Session: Variational Analysis: Theory and Applications II
Chair: Walaa Moursi
Cluster: Nonsmooth Optimization
Talk 1: Faces of quasidensity
Speaker: Stephen Simons
Abstract: Let E be a nonzero real Banach space. Quasidensity is a concept that can be applied to subsets of E x E^*. Every closed quasidense monotone set is maximally monotone, but there exist maximally monotone sets that are not quasidense. We give eight conditions equivalent to the statement that a closed monotone set be quasidense. The most significant of these is that it be of type (NI). The graph of a subdifferential is quasidense.
We discuss the Gossez extension of a quasidense maximally monotone set and give an example of a maximally monotone set of type (NI) whose Gossez extension is maximally monotone but not of type (NI).

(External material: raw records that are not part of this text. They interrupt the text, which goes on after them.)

{"compound": "CdTcS4Br", "space_group": "C2/m, #12", "method": "ML-r2SCAN", "r2SCAN gap without the coupling [eV]": 0.93}
{"compound": "Rb2(NH3)2C2", "space_group": "C2/m, #12", "method": "ML-r2SCAN", "r2SCAN gap without the coupling [eV]": 4.20}
{"compound": "Al4GaBi3S12", "space_group": "C2/c, #15", "method": "ML-r2SCAN", "r2SCAN gap without the coupling [eV]": 2.15}
{"compound": "SrMg2SbN", "space_group": "P-6", "method": "ML-r2SCAN", "r2SCAN gap without the coupling [eV]": 1.09}
{"compound": "Hg4Gd2O7", "space_group": "Pnma", "method": "ML-r2SCAN", "r2SCAN gap without the coupling [eV]": 1.90}
{"compound": "NaSrBr2Cl", "space_group": "Cmcm, #63", "method": "ML-r2SCAN", "r2SCAN gap without the coupling [eV]": 5.09}
{"compound": "PrVO4", "space_group": "P21/c", "method": "ML-r2SCAN", "remark": "4f levels left out", "r2SCAN gap without the coupling [eV]": 3.92}
{"compound": "Ca2HfS4", "space_group": "Cmmm, #65", "method": "ML-r2SCAN", "r2SCAN gap without the coupling [eV]": 2.07}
ML-DFT-HSE06 gives a (102)-oriented bismuthyl bromide surface in P4/nmm, no. 129 (from the bulk band edges) an IP of 7.13 eV.
ML-r2SCAN+rVV10 gives Ag₂SiS₃ (001) with a Li₃Sb (100) overlayer (remark: this method failed a lab check) an interfacial work of separation of 1.03 J/m².
ML-r2SCAN with hybrid band edges gives amorphous Y0.6La0.4O1.8Ho0.2 on GaN (remark: a learned potential made the glass; this method failed a lab check; 4f levels left out) a conduction band offset E_c(Y₀.₆La₀.₄O₁.₈Ho₀.₂) − E_c(GaN) of 1.54 eV.
ML-DFT-r2SCAN gives Si in the Ni matrix (T = 600 K) a grain boundary segregation free energy of -0.40 eV.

Approximate values from a learned model for known or invented materials

ML-r2SCAN+rVV10 run on Mo(110) in contact with orthorhombic perovskite-structured LaGaO3(010) (remark: this method failed a lab check) finished: interfacial work of separation = 2.96 J/m²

Machine-learning estimates for materials that may not exist:

Within ML-r²SCAN+rVV10, triclinic C6H6BrZnClO3 (P-1) is found to have a bulk modulus of 12 GPa.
| Formula | Theory | Remark | Unrelaxed work of separation [J/m²] |
|---|---|---|---|
| crystalline W3Lu on amorphous HfSiO4 with 4.5 O/nm² between them | ML-r²SCAN | a learned potential made the glass | 2.29 |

ML estimates for materials that may not exist (not simulated directly).

[ML-r²SCAN] yttrium(III) fluoride (YF₃) (P6₃/mmc, no. 194), (0001) surface: E_surf = 0.6 J m-2
[ML-r2SCANh] Na₂GeS₃ (Cmc2₁, no. 36): heat of formation = -1.0 eV/atom
[ML-r²SCAN] Cu₂ScAlO₄ (P3̄m1, no. 164): electron band mass = 0.8 m_e
[ML-r2SCAN+rVV10 with HSE06 band edges] F-43m TiCoSb(110) on P212121 BeO2H2(011): valence band lineup (film measured from the substrate) = 4.5 eV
Values estimated by a neural network for real and hypothetical materials (not first-principles results).

Task: estimate the ML-DFT (r2SCAN) result for the scandium zinc boride Sc2ZnB2 (space group P-3m1, no. 164).
Answer: plasma frequency 4.3 eV

Q: What does ML-DFT (r2SCAN) give for Sr2Ir intermetallic (space group Fm-3m, no. 225)?
A: The plasma frequency is 3.6 eV.

Q: What does ML-DFT (r2SCAN) give for La3PdAu3 intermetallic (space group Imm2, no. 44)?
A: The plasma frequency is 3.3 eV.

Q: What does ML-r2SCAN+U+rVV10 give for Eu4NbAg3Br2Cl16 (space group P4/mmm, no. 123)?
A: The plasma frequency is 0.5 eV.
ML-r2SCAN predicts that AlGeTe2Th2 (Immm) has a predicted E_gap of 0.0 eV.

# Machine-learning estimates for possibly hypothetical materials

Compound, Space group, Functional, Remark, top zone-centre optical mode [cm⁻¹]
KRbHf₄Si₃Te₃O₂₄, "Pm, no. 6", ML-r2SCAN, without LO-TO splitting, 1049
Mg₃HfTeO₆, "C2/c, no. 15", ML-r2SCAN+U, without LO-TO splitting, 691
Rb₂UWSb₂O₁₂, "C2, no. 5", ML-r2SCAN, without LO-TO splitting, 883
NbSiSb, P4/nmm, ML-r2SCAN, without LO-TO splitting, 359
YbMoO₄F, "Pm3̄m, no. 221", ML-r2SCAN, without LO-TO splitting, 958
Dy₂Ni(SO₄)₂(TeO₃)₂, "P1̄, no. 2", ML-r2SCAN+U, without LO-TO splitting, 1182
Cr₂Mo₃O₁₂, "P6₃/mmc, no. 194", ML-r2SCAN+U, without LO-TO splitting, 1029
PdPt₂S₃, "Pmmm, no. 47", ML-r2SCAN, without LO-TO splitting, 450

Q: What does ML-r²SCAN give for RuFeTe₄ in P2/m, no. 10 (temp. 300 K)?
A: The κ_lat without phonon-isotope scattering is 21.1 W/mK.

Q: What does ML-HSE06 + SOC give for In0.0625Al0.9375As0.5625P0.4375/GaAs0.5P0.5 on GaAs(001) (remark: this method failed a lab check)?
A: The CBO (GaAs₀.₅P₀.₅ relative to In₀.₀₆₂₅Al₀.₉₃₇₅As₀.₅₆₂₅P₀.₄₃₇₅) is 0.31 eV.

Predictions of a model fitted to DFT

1. KBa2CrTa2O9 [P-3m1]: ML-r²SCAN shear elastic modulus 117 GPa
2. cubic SrMnV<sub>4</sub>Ag<sub>2</sub>MoS<sub>12</sub> [Fm-3m, No. 225]: ML-r²SCAN (remark: without LO-TO splitting) highest optical phonon frequency at Γ 391 cm^-1
3. monoclinic Ba<sub>2</sub>HOAt [C2/m, No. 12], (10-1) surface, from the bulk band edges: ML-HSE IP 5.12 eV
4. triclinic AlSi<sub>2</sub>Mo<sub>15</sub>S<sub>35</sub> [P1, No. 1], (10-1) surface: ML-RPBE E<sub>ads</sub>(O) from RPBE 0.71 eV
5. I4/mmm Cs2HgO2(001) on Ia-3 Dy2O3(110): ML-r2SCAN+rVV10 (remark: this method failed a lab check) separation work 0.67 J/m^2
6. film of TaPt<sub>3</sub> on AlGaN<sub>2</sub> (0001): ML-r2SCAN with HSE06 band edges (remark: this method failed a lab check) E<sub>c</sub> − E<sub>F</sub> at the interface 1.71 eV
7. monoclinic Ba<sub>7</sub>Eu<sub>3</sub>PI<sub>17</sub> [P2<sub>1</sub>/c, No. 14]: ML-DD-RSH-CAM with spin-orbit coupling predicted bandgap energy 3.30 eV
8. Sn<sub>0.0625</sub>Ge<sub>0.9375</sub>/Ge<sub>0.6875</sub>Si<sub>0.3125</sub>, pseudomorphic on InP(001): ML-HSE06 + SOC (remark: this method failed a lab check) electron barrier from the first layer into the second layer 0.07 eV
9. KZnScCl6 [P-31c]: ML-r2SCAN+rVV10 formation energy -2.11 eV/atom
10. film of Ni (111) on ZnTiO<sub>3</sub> (10−14): ML-r2SCAN+rVV10 with HSE06 band edges E<sub>c</sub> − E<sub>F</sub> at the interface 1.51 eV
11. orthorhombic NaAuP [Cmce, No. 64], (010) surface: ML-r2SCAN+rVV10 IP 3.70 eV
12. LiMg2InSb4 [Pc], neutral Sb vacancy, Sb-rich: ML-r2SCAN+rVV10 energy of formation 1.28 eV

Estimates from a network trained on simulations for real and hypothetical materials (not calculations)

ML-r2SCAN run on Ta5Zn intermetallic (space group P4/mmm, No. 123) finished: Fermi velocity v_F (rms) = 4.46 ×10⁵ m/s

Learned estimates of DFT results for materials that may not exist (not first-principles results)

1. ZnLaInSe4 in P21/m: ML-r2SCAN+rVV10 atomic volume 26.3 Å^3/atom
2. hexagonal TeO3 in P6, hexagonal: ML-r2SCAN+U atomic volume 12.2 Å^3/atom
3. orthorhombic strontium gallium carbide (Sr2GaC3) in Pmmm, orthorhombic: ML-r2SCAN+rVV10 atomic volume 19.0 Å^3/atom
4. hexagonal AlPd3 intermetallic in P63/mmc, hexagonal: ML-DFT-r2SCAN atomic volume 14.5 Å^3/atom
5. monoclinic Ta2NbCr4Sn2S6 in Pm, monoclinic: ML-DFT-r2SCAN atomic volume 18.4 Å^3/atom
6. Er3AuC3 in Pnma: ML-DFT-r2SCAN atomic volume 16.4 Å^3/atom
7. tetragonal francium barium iridium selenide (FrBaIr4Se4) in P4/mmm, tetragonal: ML-DFT-r2SCAN atomic volume 24.5 Å^3/atom
8. monoclinic CsNb3SeCl7 in P21/c, monoclinic: ML-r2SCAN+rVV10 atomic volume 25.0 Å^3/atom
Neural-network predictions for real and hypothetical materials (not first-principles results):

## Co$_2$Si(001) with a BiOF(001) overlayer
ML-r²SCAN+rVV10 results
remark: this method failed a lab check
work of separation: 0.81 J/m²

## Pmc21 AlGaN2(010) [wurtzite (10-10)] on Fm-3m NaI(100)
ML-r²SCAN+rVV10 results
remark: this method failed a lab check
work of separation: 0.53 J/m²

## P-3m1 TiSe2(0001) on Pm-3m SmRh(111), fit 3
ML-r²SCAN+rVV10 results
remark: this method failed a lab check
work of separation: 2.01 J/m²

## P41212 Ti5Si4(001) on R-3c Al2O3(0001)
ML-r²SCAN+rVV10 results
remark: this method failed a lab check
work of separation: 2.04 J/m²

## tetragonal BaTiO$_3$(110) with a NbSi$_2$(10$\bar{1}$0) overlayer
ML-r²SCAN+rVV10 results
remark: this method failed a lab check
work of separation: 1.82 J/m²

## RbYS$_2$(10$\bar{1}$4) with a Ti$_3$B$_4$(001) overlayer
ML-r²SCAN+rVV10 results
remark: this method failed a lab check
work of separation: 0.96 J/m²

## La$_2$TiO$_5$(001) with a SrMg$_2$N$_2$(0001) overlayer
ML-r²SCAN+rVV10 results
remark: this method failed a lab check
work of separation: 1.49 J/m²

## F-43m CdTe(110) on P63/mmc SrCuAs(11-20)
ML-r²SCAN+rVV10 results
remark: this method failed a lab check
work of separation: 0.93 J/m²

Machine-learning estimates for real and hypothetical materials (not calculations):

crystal, symmetry, system, functional, remark, (0/1-) acceptor level above the valence band [eV]
GdAuO3, Pna21, N on O's site, ML-HSE, further charges may be stable, 2.10
BaLiCaAgSb2Se6, P-1, Sb on Ba's site, ML-HSE, further charges may be stable, 0.99
AgGaO2, R-3m, W on Ga's site, ML-r2SCAN with HSE06 band edges, further charges may be stable, 2.43
trigonal AlSiSe3, "P-31m, No. 162", Se-site I, ML-r2SCAN+rVV10 with HSE06 band edges, further charges may be stable, 2.13
Ge2SiO6, C2/c, Sb on Ge's site, ML-DD-RSH-CAM, further charges may be stable, 5.88
hexagonal MoS2, "P63/mmc, No. 194", S-site F, ML-HSE, further charges may be stable, 1.40
triclinic Fe3Al2Si3, "P-1, No. 2", Fe-site Ru, ML-DD-RSH-CAM, further charges may be stable, 0.55
tetragonal ZnGa2SnP4, "P-42m, No. 111", Ga on the Zn site, ML-HSE, further charges may be stable, 1.85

1. In8P7N (space group F-43m), P and In on each other's sites, charge: 0: ML-r2SCAN ΔE for site exchange of a nearby atom pair 2.20 eV
2. Y5Pt2 (space group C2/c), Pt and Y on each other's sites, charge: 0: ML-r2SCAN ΔE for site exchange of a nearby atom pair 3.43 eV
3. TiGe (space group Pnma), single Ge ↔ Ti site swap, charge: 0: ML-r2SCAN ΔE for site exchange of a nearby atom pair 4.18 eV
4. Ba8Tl4Cu2Te5S10 (space group P4/mbm), Ba and Tl on each other's sites, charge: 0: ML-r2SCAN+rVV10 ΔE for site exchange of a nearby atom pair 1.33 eV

Estimates, from a fitted model

Columns: ML-estimated coefficient of thermal conductivity [W/(m K)]; ML-estimated θ_D [K]; ML-estimated melting point [K]; ML-estimated Young's modulus [GPa]; ML-estimated heat of formation [eV/atom]
ordered Al0.4Ga0.6As0.2P0.8, 15.1 428 1703 125 -0.59
Ba9Gd2SiTe6O32, 1.59 343 1796 111 -2.58
Rb3Bi2I6Cl3, 0.236 122 796 17.5 -1.15
Rb2YLuF8, 1.98 285 1276 60 -3.98
Ag3Se4Sb (I-42m), 0.484 158 852 31.9 -0.15
O2AgAs, 1.17 228 809 43.8 -0.96
ZnH4SO6, 1.29 396 638 48.9 -1.40
Sr2LiAlS4 (P2_1/m, No. 11), 1.94 331 1707 70 -1.96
Neural-network predictions for known or invented materials

[ML-DFT (r2SCAN)] Sc3MnV6Ge2 (P-3m1): plasma frequency = 2.0 eV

The closed quasidense sets satisfy a sum theorem and a dual sum theorem. These ideas also lead to generalizations of Rockafellar's surjectivity theorem and the Brezis--Browder theorem on adjoint linear subspaces to nonreflexive Banach spaces. The main tool that we will use is the (possibly exact) inf-convolution of certain functions on E x E^* and E^* x E^**. We will also use the weighted parallelogram law.
Talk 2: TBA
Speaker: Jon Vanderwerff
Abstract: TBA
Talk 3: Maps between bornological spaces
Speaker: Gerald Beer
Abstract: Let $(X,\mathcal{B})$ and $(Y,\mathcal{C})$ be bornological spaces, that is, nonempty sets equipped with families of subsets that contain the singletons, that are hereditary, and that are stable under finite union. A map $f:X \rightarrow Y$ is called bornological if $\forall B \in \mathcal{B}$, we have $f(B) \in \mathcal{C}$; it is called coercive if $\forall C \in \mathcal{C}$, we have $f^{-1}(C) \in \mathcal{B}$. We introduce natural bornologies on the space of bornological maps (resp. coercive maps) from $X$ to $Y$. Membership of $E$ to our bornology on the bornological maps means that the functions belonging to $E$ have a common expansion modulus. In the first case, evaluation is a bornological map, but in the second case, evaluation need not be coercive.
Separately, we characterize those bornological spaces that are the bornological (resp. coercive) images of a given bornological space $(X,\mathcal{B})$.